Justice is a normative phenomenon in that its applications must derive from higher norms or purposes.  Rules and regulations applied without guidance from their higher purposes can produce injustice.  In Islamic jurisprudence the guiding norms are known as the maqasid or purposes of Islamic law, or as the dururiyat or essentials, or as the kulliyat or universal principles.   

Justice itself is nothing more than the Will of God, as indicated in the Qur’anic ayah from Surah al An’am, 6:115, tama’at kalimatu Rabbika sidqan wa ‘adlan, “The word of Your Lord is perfected and completed in truth and justice.”   Its nature and substance, however, must be sought out through deduction from the three sources of knowledge, namely, 1) haqq al yaqin, known as Revelation; 2) ‘ain al yaqin, known as natural law or the sunnatu Allahi; and some jurists would say also from 3) ‘ilm al yaqin, which is the human intellectual processing of the first two sources.  

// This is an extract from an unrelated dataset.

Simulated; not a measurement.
{"formula": "LiPbLuSe3", "space_group": "C2/m", "property": "electric field gradients and quadrupole couplings", "method": {"name": "r²SCAN", "program": "dft", "known_error": "In our tests on 74 crystals, 83 quadrupole couplings of various elements lay typically 10% from the measured ones, and within 25% four times in five, though small ones can be far off."}, "notes": ["The gradients are for atoms at rest. Vzz is the tensor's principal value of largest size. A coupling is the size of eQVzz/h, for the isotope's tabulated quadrupole moment Q (Stone, IAEA, INDC(NDS)-0833, 2021). A site's number counts its element's sites in the structure's order.", "Spin–orbit coupling is left out, which can move the gradients at and beside Pb and Lu. In our tests it moved some heavy elements' by next to nothing, and Bi's in Bi₂Se₃ by over half.", "We haven't compared a gradient at Pb with measurement, so the known error doesn't cover it.", "The remaining notes are on the crystal's structure and ground state.", "Without spin–orbit coupling, the gap in r²SCAN of a compound of Pb, Bi or Po can be far wider than the real one, as it is in PbTe and Bi₂Te₃.", "With spin–orbit coupling a gap in r²SCAN is usually too narrow, so it needn't be nearer the real one than the gap without."], "values": {"sites": {"Li": {"Vzz_1e21_V_per_m2": -0.087, "asymmetry": 0.48, "Vzz_axis": "along c (towards a neighbouring Se)", "isotope": "7Li", "quadrupole_coupling_size_MHz": 0.084, "highest_NQR_line_MHz": 0.044}, "Pb": {"Vzz_1e21_V_per_m2": 17.4, "asymmetry": 0.28}, "Lu": {"Vzz_1e21_V_per_m2": -1.27, "asymmetry": 0.44, "isotope": "175Lu", "quadrupole_coupling_size_MHz": 107, "highest_NQR_line_MHz": 22.5}, "Se1": {"Vzz_1e21_V_per_m2": -13.8, "asymmetry": 0.1}, "Se2": {"Vzz_1e21_V_per_m2": -2.93, "asymmetry": 0.8}, "Se3": {"Vzz_1e21_V_per_m2": -4.45, "asymmetry": 0.29}, "Se4": {"Vzz_1e21_V_per_m2": -2.12, "asymmetry": 0.36}}}, "structure": {"cell": {"a": 17.474, "b": 4.035, "c": 8.635, "beta": 103.85}, "sites": [["Li", "4i", 0.0052, 0, 0.6984], ["Pb", "4i", 0.3661, 0, 0.9374], ["Lu", "4i", 0.335, 0, 0.4159], ["Se", "2a", 0, 0, 0], ["Se", "2d", 0, 0.5, 0.5], ["Se", "4i", 0.1691, 0, 0.3589], ["Se", "4i", 0.1737, 0, 0.8103]], "relaxed_in": "r²SCAN", "starting_structure": "a calculated one from the Open Quantum Materials Database"}, "ground_state": {"method": "r²SCAN", "program": "dft", "energy_above_hull_meV_per_atom": 50, "magnetic_order": "none"}, "run_times": {"this_property": ["r²SCAN single point with electric field gradients (12 atoms, 162 k-points): 39 s on 4 vCPUs (Intel Xeon)."]}}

In highly simplified explanation, the architectonics of justice in the Islamic shari’ah consist of a hierarchy of levels proceeding from the general to the specific, the highest known as maqasid; the intermediate or secondary level known as the hajiyat; and the tertiary level known as tahsiniyat, which might be compared to the specific courses of action in program planning. 

The number and even the meaning of the maqasid are flexible, ranging from a generally accepted five a thousand years ago to seven or more in later centuries.  Differences in interpretation depend in part on whether one is referring to the maqasid narrowly as law or more broadly as functional guidelines for public policy.  The strictest definitions are called maslaha al mu’tabara, the broader as istislah, and the broadest as istihsan. 

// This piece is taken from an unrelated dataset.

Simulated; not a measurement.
{"formula": "La6Sn2SbSe3", "space_group": "C2/m", "property": "Mössbauer parameters", "of": {"nucleus": "119Sn"}, "method": {"name": "r²SCAN+rVV10", "program": "dft", "known_error": "In our tests its isomer shifts missed 27 measured ones by 0.12 mm/s on average, and its splittings were typically a quarter off, and too large for tin(II)."}, "notes": ["The parameters are for atoms at rest. Velocities are for the γ ray of 23.87 keV. The splitting has the sign of eQVzz, for the excited level's tabulated quadrupole moment Q of −132 mb (Stone, IAEA, INDC(NDS)-0833, 2021).", "The isomer shift is against CaSnO₃ or SnO₂, from the density at the nucleus by a straight line that is fitted to the measured shifts of 27 sites. How well it ranks similar crystals hasn't been tested.", "Spin–orbit coupling is left out, which can move the gradients at and beside Sn and Sb. In our tests it moved some heavy elements' by next to nothing, and Bi's in Bi₂Se₃ by over half."], "structure": {"cell": {"a": 19.483, "b": 4.5, "c": 8.933, "beta": 102.53}, "sites": [["La", "4i", 0.1656, 0, 0.5863], ["La", "4i", 0.1687, 0, 0.0814], ["La", "4i", 0.4997, 0, 0.255], ["Sn", "4i", 0.3338, 0, 0.668], ["Sb", "2a", 0, 0, 0], ["Se", "2c", 0, 0, 0.5], ["Se", "4i", 0.3343, 0, 0.1664]], "relaxed_in": "r²SCAN+rVV10", "starting_structure": "a calculated one from the Alexandria database"}, "values": {"sites": {"Sn": {"isomer_shift_mm_per_s": 2.0, "quadrupole_splitting_mm_per_s": -0.04, "Vzz_1e21_V_per_m2": 0.52, "asymmetry": 0.15, "Vzz_axis": "at 59° to its shortest bond (to La)"}}}, "ground_state": {"method": "r²SCAN+rVV10", "program": "dft", "energy_above_hull_meV_per_atom": 22, "magnetic_order": "none"}, "notes_on_the_results": {"notes": ["At Sn, a coarser mesh of k-points changes the quadrupole splitting by 0.01 mm/s.", "By Löwdin's projections, Sn's valence shell holds 1.39 s and 3.21 p electrons, of which the p orbital along the axis of Vzz holds 1.09 electrons, and the two across it 1.06 each on average. These counts move charge from anions to cations, so they compare only between sites with like neighbours, and to about 0.03 electron. In our tests an imbalance of under 0.2 electron followed the gradient poorly. In a few test crystals an s electron was worth about +3.6 mm/s of shift, and a p electron −0.4."]}, "run_times": {"this_property": ["r²SCAN+rVV10 single point with electric field gradients, 2 runs (12 atoms): 23 s (270 k-points) and 43 s (588 k-points) on 16 vCPUs (AMD EPYC).", "r²SCAN+rVV10 single point (12 atoms, 270 k-points): 29 s on 16 vCPUs (AMD EPYC).", "Together these used 25 vCPU-minutes."]}}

We may identify at least seven irreducibly highest principles.  In highest priority, these start with haqq al din, which for six hundred years until the present third millennium was ossified in the Sunni portion of the Muslim world to mean “protection of true belief,” but in recent decades has been expanded by the greatest modern scholars, following the lead of Shaykh Ibn Ashur in the first half of the twentieth century, to mean “freedom of religion.” 

Next come three sets of pairs.  The first pair consists of haqq al haya and haqq al nasl, which mean the duties, respectively, to respect the human person and life itself and to respect the nuclear family and communities at every level that derive from the sacredness of the human person.  The first one, haqq al haya, includes the elaborate set of principles that define the limitations of just war.  The second one includes the principle of subsidiarity, which recognizes that legitimacy expands upwards from community or nation to state, and not the reverse. 

The second set consists of three responsibilities that deal with institutionalizing economic and political justice.  These are, respectively, haqq al mal and haqq al hurriya. Political justice is based on the principles of freedom through both subsidiarity and self-determination.  It must be said that, more often than not, this second pair of responsibilities throughout much of Islamdom has been observed in the breech.  And even when the principles are acknowledged, the derivative lower levels of institutionalized implementation have been ignored. 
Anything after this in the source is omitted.